Artist Statement
“Down the Rabbit Hole” is a theme that perfectly fits what I am striving to express in my artwork. We all go down many different rabbit holes in life. My rabbit hole may be chasing down material success or an “ideal” physical appearance. Sometimes I am racing dwindling time down the rabbit hole. It could be a trap, such as getting sucked into overeating, or the digital world. Perhaps it is a rabbit hole of depression and anxiety, trying to feel “normal,” or of doing too much to the point of becoming overwhelmed. The rabbit hole is a portal to a place that is difficult to get out of once you’ve fallen in.
On a personal level, my work reflects a need for self-acceptance and balance. Through the medium of oil paint on canvas or panel, I burrow into issues concerning societal and familial expectations, which have deeply affected my life’s journey. As I have reached midlife, I feel I am at another coming-of-age rite of passage, in which I still do not conform to what and where I am “supposed” to be. I missed some goal posts along the way such as marriage, children, a career, a house, and all the material trappings of a “successful” adult. I often feel like the White Rabbit, always late for life.

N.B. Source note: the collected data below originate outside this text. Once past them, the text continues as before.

Calculated properties

crystal & space group & case & theory & result & measured \\
\hline
Mn₂Os₅B₄ & Pbam & - & DFT (PBE) & mean atomic volume 11.4 Å³/atom & - \\
TiZrO₄ & R-3m & at 10 GPa & LAK & calculated band gap 2.36 eV & TiZrO4 (alloy, Pbcn) at ambient pressure: band gap = 3.65 eV (diffuse reflectance at room temperature) \\
ZrCo₆Ge₆ & P6/mmm & +3% biaxial strain in the (0001) plane & PW91 & calculated band gap 0.00 eV & - \\
cubic KBH₄ & F-43m & - & SevenNet-l3i5 (machine-learned potential) & mean atomic volume 12.6 Å³/atom & KBH4 (P42/nmc): volume = 12.01 Å³/atom (diffraction) \\
Mo₂Nb₂CN₃ & P3m1 & - & DFT (PBE) & ρ 8.405 g/cm3; mean nearest-neighbour distance 2.201 Å; cell parameter a 2.928 Å; unit-cell parameter c 11.49 Å; mean distance d_avg of the 3 nearest atoms from the Nb site 2.219 Å & - \\
Cu₆ZnBi & Pmm2 & - & DFT (r2SCAN) & mean atomic volume 13.9 Å³/atom & - \\
TlCrOF₃ & P2₁ & - & PBE+U & ΔE_f -2.34 eV/atom & - \\
HfNbO4 & P4/mmm & - & DFT (PBE) & density of states N(E) averaged over approximately E_F ± 0.2 eV 0.781 states/eV per atom & - \\
Ca₃PbF₈ & P4/mmm & - & HSE06@PBE & calculated band gap 6.05 eV & - \\
Cu₂InGaO₄ & P-3m1 & at 12 GPa & DFT (PBEsol) & cell parameter a 3.028 Å; unit-cell parameter c 11.48 Å; ρ 6.840 g/cm3; mean nearest-neighbour distance 1.865 Å; smallest first-neighbour distance of gallium 1.994 Å; distance from gallium to the furthest atom in its first coordination sphere 1.994 Å & - \\
Ta₂O₅ & Pmmn & -0.75% uniaxial strain along [010] & DFT (PBE) & reciprocal of the direction-averaged inverse hole effective mass 2.369 m_0; E_strain 0.587 meV atom⁻¹; uniaxial tensile stress (negative in compression) -1.736 GPa & - \\
EuAu₃Si & P4/nmm & - & PBE+U & ΔE_f -0.57 eV/atom & - \\
HfTiS₄ & Cmmm & +4.5% biaxial strain in the (001) plane & DFT (PBE) & distance from titanium to the furthest atom in its first coordination sphere 2.657 Å; strain perpendicular to the (001) plane -2.818 % & - \\
HfZrTi₂O₈ & C222 & +0.8% uniaxial strain along [001] & MACE-MPA-0 (machine-learned potential) & E_strain 0.393 meV atom⁻¹; uniaxial tensile stress (negative in compression) 1.186 GPa & - \\
Ba₃TaHf₂O₉ & P4/mmm & on the lattice of Ba3TaTi2O9 & DFT (PBE) & mean nearest-neighbour distance 2.199 Å; mean distance d_avg of the 6 nearest atoms from the Hf site 2.045 Å & - \\
RbTi₂CP & P4mm & - & DFT (PBEsol) & ΔE_f -0.42 eV/atom & - \\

With r²SCAN, we obtain for LuAgO2 in P63/mmc an n-type DOS effective mass of 0.59 m_0, an effective density of states in the conduction band at room temperature of 1.1e+19 cm^-3, an energy separation to the next conduction band of 1.23 eV, a mh* of 2.1 m_0, a hole density-of-states effective mass of 7.5 m_0 and an effective density of states at the valence band edge at room temperature of 5.2e+20 cm^-3. With r²SCAN, we obtain for CdIr2O6 in P-31m an n-type DOS effective mass of 9.9 m_0, an effective density of states in the conduction band at room temperature of 7.8e+20 cm^-3, a spacing of the two lowest conduction bands in the spin channel of the CBM of 0.00 eV, a mh* of 2.2 m_0, a hole density-of-states effective mass of 5.3 m_0 and an effective density of states at the valence band edge at room temperature of 3.1e+20 cm^-3.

First-principles data

Q: What does LDA give for an ordered W₀.₂₅Mo₀.₇₅(110) slab in Fm3̄m?
A: The surface formation energy is 3.3 J/m2.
Ti3O3N2 (Cmcm, #63) was studied in r2SCAN+rVV10, where its net magnetization equals 0.00 μB per atom. Within r2SCAN, a neutral Co vacancy in Mn2Co3Si (P-3m1) is found to have a M_tot(with vacancy) − M_tot(pristine) of -2.75 μ_B.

I am striving for a feeling of objects falling toward the viewer as they get pulled into a deep, spiraling hole. I exaggerate, elongate, and abstract forms as they get sucked deeper into the abyss. The long, narrow format and the round format used in my series of rabbit hole paintings emphasize this feeling. My use of rich, vibrant color is meant to evoke a shiny funhouse veneer that covers up the stress and anxiety of constantly trying to be something I am not. My goal is to give the viewer a sense of overwhelm and confusion by creating a surreal swirl of color, shape, and line. The White Rabbit succinctly embodies the hectic feeling of chasing something just out of reach. This is meant to echo the feeling of chasing the unattainable, unnecessary, or undesirable.